You misread the page about sniffing packets; it is already paranoid and alarmist, but not to that point.
When producing a DSA signature, the signature engine works in a group which is embodied by a modulus p (a big prime number) and a group order q (a smaller prime, divisor of p-1). These values are part of the public key. For each signature, the signature engine must use a random number generator to produce a random value k which MUST be chosen uniformly in the 1..q-1 range. The "uniformly" term is very important. If the choice of k is biased, then it allows for key recovery after observing a number of signatures. Whether this is critical or not depends on the bias. A relatively small bias (e.g. k is generated as a sequence of bits of the size of q, then reduced modulo q) will incur an "academic" break with key recovery after about 263 signatures: an attack, yes, but not practical. On the other hand, if the random generator is so botched that it always outputs the same value for k, then two signatures are sufficient to recompute the private key. Sony deployed such an utterly failed RNG/signing system.
What this amounts to is that if the implementation of a signature algorithm is bogus, well, it may leak important data, including the private key. This is true of any cryptographic algorithm, and RSA is not exempt. Singling out DSA is unwarranted.
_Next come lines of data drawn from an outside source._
DFT results

[r2SCAN meta-GGA] K2SnMg2Te4 [C2/m]: mean distance between the potassium site and the 8 closest atoms = 3.759 angstrom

First-principles data

Crystal  Space group  Case  Functional  Result  experiment
scheelite hafnium germanate  -  +3% biaxial strain in the (001) plane  DFT-PBEsol  lattice parameter a 4.988 Å; c 10.20 Å; crystal density 8.248 g/cc; average nearest-neighbour interatomic distance 1.866 Å; shortest center-to-vertex distance in the Ge coordination polyhedron 1.804 Å; longest Ge–X distance (X = first-shell neighbor) 1.804 Å  unstrained HfGeO4 (scheelite, I41/a): a = 4.849 Å (X-ray diffraction)
ZnSnCl6  R-3, no. 148  -  DFT-PBE  lattice parameter a 6.323 Å; c 16.95 Å; crystal density 3.367 g/cc; average nearest-neighbour interatomic distance 2.494 Å  -
ZrPtSi2  Pmc2_1, no. 26  -1% uniaxial strain along [010]  DFT-PBEsol  lattice parameter a 3.067 Å; b-axis lattice constant 6.851 Å; c 6.164 Å; crystal density 8.782 g/cc; average nearest-neighbour interatomic distance 2.547 Å; shortest center-to-vertex distance in the Si coordination polyhedron 2.459 Å  -
GaAl4P4As  R3m, no. 160  at 4 GPa  DFT-r2SCAN  lattice parameter a 3.844 Å; c 47.08 Å; crystal density 3.113 g/cc; average nearest-neighbour interatomic distance 2.344 Å; shortest center-to-vertex distance in the P coordination polyhedron 2.335 Å; longest P–X distance (X = first-shell neighbor) 2.347 Å  -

(What can be said in all neutrality is that DSA and ECDSA require a source of randomness for each signature, which is a relatively heavy requirement for embedded systems such as smartcards. Solutions exist; when I have time, I work on the issue. Edit: this is now a published RFC.)
As for key size, the current standard specifies sizes of 1024, 2048 and 3072 bits (that's the size of p). An older version of the standard allowed only 1024 bits, while an even older allowed all sizes multiple of 64 from 512 to 1024 bits. A number of deployed implementations of DSA are a bit lagging behind the 2009 standard, and thus allow only 1024-bit keys.
A 1024-bit DSA key is not a critical risk. As far as we know, DSA appears to be at least as strong as RSA with the same key size, and in practice a bit stronger. DSA relies on discrete logarithm and the current DL-break record is for 530 bits, while the current record for factorization (RSA) is 768 bits. Best known algorithms for factorization and DL have a lot of similarities, but the final step (where a lot of fast RAM is needed) appears to be more expensive with DL than with factorization. Thus, right now, a 1024-bit DSA key is not a true security risk. Especially since, for signatures, we have less to worry about future break than for encryption; and DSA is signature-only.
The main issue with DSA is that it is not as widely supported as RSA; when it is supported, it may have limitations (e.g. limited to 1024-bit keys, or usable in conjunction of only a limited set of other cryptographic algorithms). These limitations are not intrinsic to the algorithm, but reflect the state of the market, which is dominated by RSA. However, it is currently quite fashionable to switch to elliptic curve variants of DSA and, correspondingly, the market is slowly (very slowly) shifting towards more support for (EC)DSA.